Thesis-Learned-Selection-Strategy-for-Lightweight-Integer-Compression-Algorithm-Parameterization/introduction.tex at main · morpfl/Thesis-Learned-Selection-Strategy-for-Lightweight-Integer-Compression-Algorithm-Parameterization · GitHub

1
2
3
4
5
6
7
8
\chapter{Introduction}
The amount of stored data has been increased exponentially during the last decade, reached 33 Zettabytes in 2018 and will grow to 175 Zettabytes by 2025 as the IDC \cite{Reinsel2018} predicts. This growth leads to new challenges for data processing tasks in different applications like database systems \cite{Abadi2006} or Machine Learning \cite{Elgohary2016}. Compressing the data and reducing the physical size of it has therefore become a crucial step for query executions or analytical tasks. Regarding database systems, column-organized data is usually encoded as sequence of integers \cite{Stonebraker}. Hence, the query processing is applied only to these integer sequence encoding. Compressing integer values prior to query processing leads to a better performance in terms of compression rate and ratio \cite{Woltmann2021}. Although a large variety of lightweight integer compression algorithm exists, there is no single-best one \cite{Damme2017, Damme2019} as they all behave differently regarding input data and hardware properties. Additionally, integer compression algorithms can be initialized with certain parameters like the input format, output format, or the maximum bit width of the data being compressed. The parameterization also influences the behavior of the algorithm. Selecting the best combination of compression algorithm and parameters requires a suitable selection strategy. Certain approaches have been proposed that aim to solve this task. On the one hand, rule-based strategies are based on decision trees leading to the best-fitting algorithm \cite{Abadi2006}. Cost-based approaches on the other hand define cost functions for each algorithm and choose the one with the lowest costs \cite{Damme2019}.
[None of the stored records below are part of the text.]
# Neural-network predictions for real and hypothetical materials

Ni₃Y/a-HfO₂ gate stack
functional: ML-DFT (r2SCAN)
remark: a learned potential made the glass; this method failed a lab check
effective workfunction Φ_eff: 3.66 eV

cubic Mo₃Ge [No. 223], paired Mo-on-Ge and Ge-on-Mo antisites, charge: 0
functional: ML-DFT (r2SCAN)
close anti-site pair energy: 2.70 eV

trigonal SrMg₂Sb₂(0001)/4H SiC(112̄0)
functional: ML-r2SCAN+rVV10 with HSE06 band edges
valence band offset Ev(film) − Ev(substrate): 0.84 eV

orthorhombic Ag₂CuVSe₂S₂ [No. 25]
functional: ML-DFT (r2SCAN)
isotopically pure average lattice thermal conductivity at 300 K (r2SCAN, BTE): 1.19 W/m-K

YAu2Sb [Cmcm]
functional: ML-DFT (r2SCAN)
bare plasma frequency ωpl: 3.83 eV

Zn₀.₅Cd₀.₂₅Mg₀.₂₅S₀.₆₈₇₅Se₀.₃₁₂₅/Ge heterojunction (substrate: GaAs(110))
functional: ML-HSE06 + spin-orbit coupling
remark: this method failed a lab check
conduction band offset Ec(second layer) − Ec(first layer): 0.04 eV

film of Rh on β-Ga₂O₃(010)
functional: ML-DFT (r2SCAN)
interface energy per unit area: 2.44 J m-2

InAs/In₀.₂₅Al₀.₃₇₅Ga₀.₃₇₅As heterojunction (substrate: InAs(001))
functional: ML-HSE06 + spin-orbit coupling
remark: this method failed a lab check
conduction band offset Ec(second layer) − Ec(first layer): 0.50 eV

The ML-estimated lattice thermal conductivity associated with TeFeAs2 is 5.4 W/(m K).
Estimates, from a fitted model

For each compound: ML-estimated elastic constant C12 [GPa]; ML-estimated Debye temperature [K]; ML-estimated average atomic volume [Å³/atom]
Mg₀.₈Zn₀.₂F₂ is 83 565 10.90
CeNi2O2C is 103 380 12.16
FePd₇ is 157 293 14.48
Ti₃.₈₄Ge₀.₁₆ is 86 405 17.34
Ge₂O₃ is 53 339 13.93
YC₃ is 57 425 13.07
GaSe0.9S0.1 is 31.7 216 24.0
TeSO is 14.3 203 21.1
In0.2Al0.8As is 51 348 23.6
HgZn₂ is 47.1 200 17.76
Ta0.12Cr0.88 is 131 538 12.64
V₀.₀₃Ti₀.₉₇S₂ is 32.2 329 19.10
La₀.₀₆Y₁.₉₄O₃ is 106 482 15.08
Cs₆H₃Fe₂Br₁₃ is 10.8 125 32.7
YbLiS₂ [I4₁/amd, #141] is 22.8 306 19.50
Cr0.91Se1.4S0.6 is 29.8 277 18.99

Strategies based on Machine Learning do not require knowledge about the algorithm behavior as it is considered as a black box. The Machine Learning model learns the behavior from training data. Regarding the algorithm selection, Machine Learning approaches lead to the best results in comparison to a cost-based and rule-based approach \cite{Woltmann2021}.
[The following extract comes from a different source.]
Surrogate-model predictions:

crystal; symmetry; method; hole mass [m_e]
Cd₆PdO₈; No. 225; ML-DFT-r2SCAN; 1.27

However, none of the strategies considers the best-fitting parameterization.

In this thesis, we propose an extension of the \emph{Learned Selection Strategy for Lightweight Integer Compression Algorithms} \cite{Woltmann2021}. This extension additionally considers the best-fitting algorithm parameterization. For this, we describe the steps that are necessary in order to generate representative training data, derive features from them, create and tune the Machine Learning model, and evaluate the approach against a baseline. We show that applying a strategy which considers algorithm and parameterization leads to better compression results than using the simplest algorithm with parameters covering the largest range of data.
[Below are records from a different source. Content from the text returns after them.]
According to ML-r2SCAN+rVV10, amorphous Mg74Ti26 oxide (remark: a learned potential made the glass) has a density of 3.29 g/cm³.
According to ML-r2SCAN, Cs2HfO3 (space group Cmcm) has a bulk modulus of 46.4 GPa.
At the ML-r2SCAN level, the (010) facet of Yb2(C2Ca4)(HPCa3)2·4H2O (space group P-1, no. 2) (from the bulk band edges) shows an ionization potential of 2.66 eV.
At the ML-r2SCAN level, Mg8IrRu2Au (space group P4mm, no. 99) shows a formation energy of -0.23 eV per atom.
At the ML-r2SCAN level, ThNbO3F3 (space group Pnma, no. 62) shows a formation energy of -3.67 eV per atom.
At the ML-r2SCAN+rVV10 level, amorphous W18Ge14Se68 (remark: a learned potential made the glass) shows a density of 5.38 g/cm³.
At the ML-r2SCAN+rVV10 with HSE06 band edges level, an Ir(001)/KTaO3(110) (cubic perovskite type) stack shows an electron barrier of 0.20 eV.
According to ML-r2SCAN+rVV10, a-Al–Hf–Ba–O–N (40.8 at.% Al, 5.4 at.% Hf, 3 at.% Ba, 2.5 at.% O and 48.3 at.% N) (remark: a learned potential made the glass) has a density of 4.26 g/cm³.
At the ML-r2SCAN+U level, the (010) facet of lanthanum zirconate (La2Zr2O7) (space group Cmc21, no. 36) shows an ionization potential of 6.56 eV.
According to ML-r2SCAN, InCu3 (space group P63/mmc) has a shear modulus of 37.2 GPa.
According to ML-r2SCAN, a-Nb–Si–P–Ta–O (11.7 at.% Nb, 10.2 at.% Si, 5.4 at.% P, 2.7 at.% Ta and 70 at.% O) (remark: a learned potential made the glass) has a static dielectric constant of 9.8.
According to ML-r2SCAN+rVV10 with HSE06 band edges, a Ca vacancy in Ca3NbTe4 (space group P-43m, no. 215) (growth conditions most conducive to defect formation) (remark: further charges may be stable) has a formation energy with Fermi level in mid gap of 0.90 eV.
According to ML-HSE06, on the structure from r2SCAN, GaHf2TaO8 (space group I-42m, no. 121) has an electronic permittivity in HSE06 of 4.56.
According to ML-r2SCAN+rVV10, RuIrTaSe6 (space group P-1, no. 2) has a formation energy of -0.60 eV per atom.
According to ML-RPBE, the (010) surface of CaAg2Au (space group Cmcm) has an adsorption energy of S by RPBE of -1.35 eV.
According to ML-r2SCAN, ScTa2TiNbRh9 (space group I23, no. 197) has a formation energy of -0.70 eV per atom.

The thesis is structured in five chapters. Firstly, we describe general concepts of Lightweight Integer Compression, Algorithm Selection and Machine Learning in Chapter 2. Subsequently, we present the concepts and methods that will be used for the data generation process, feature engineering and hyperparameter tuning of the Machine Learning models in Chapter 3. In Chapter 4, we describe the specific implementation by presenting pipelines for the processes of data generation and validation. We evaluate the approach in Chapter 5 by using real-wold data on the one hand and by comparing it against a baseline strategy on the other hand. Finally, we conclude the thesis and give an outlook in Chapter 6.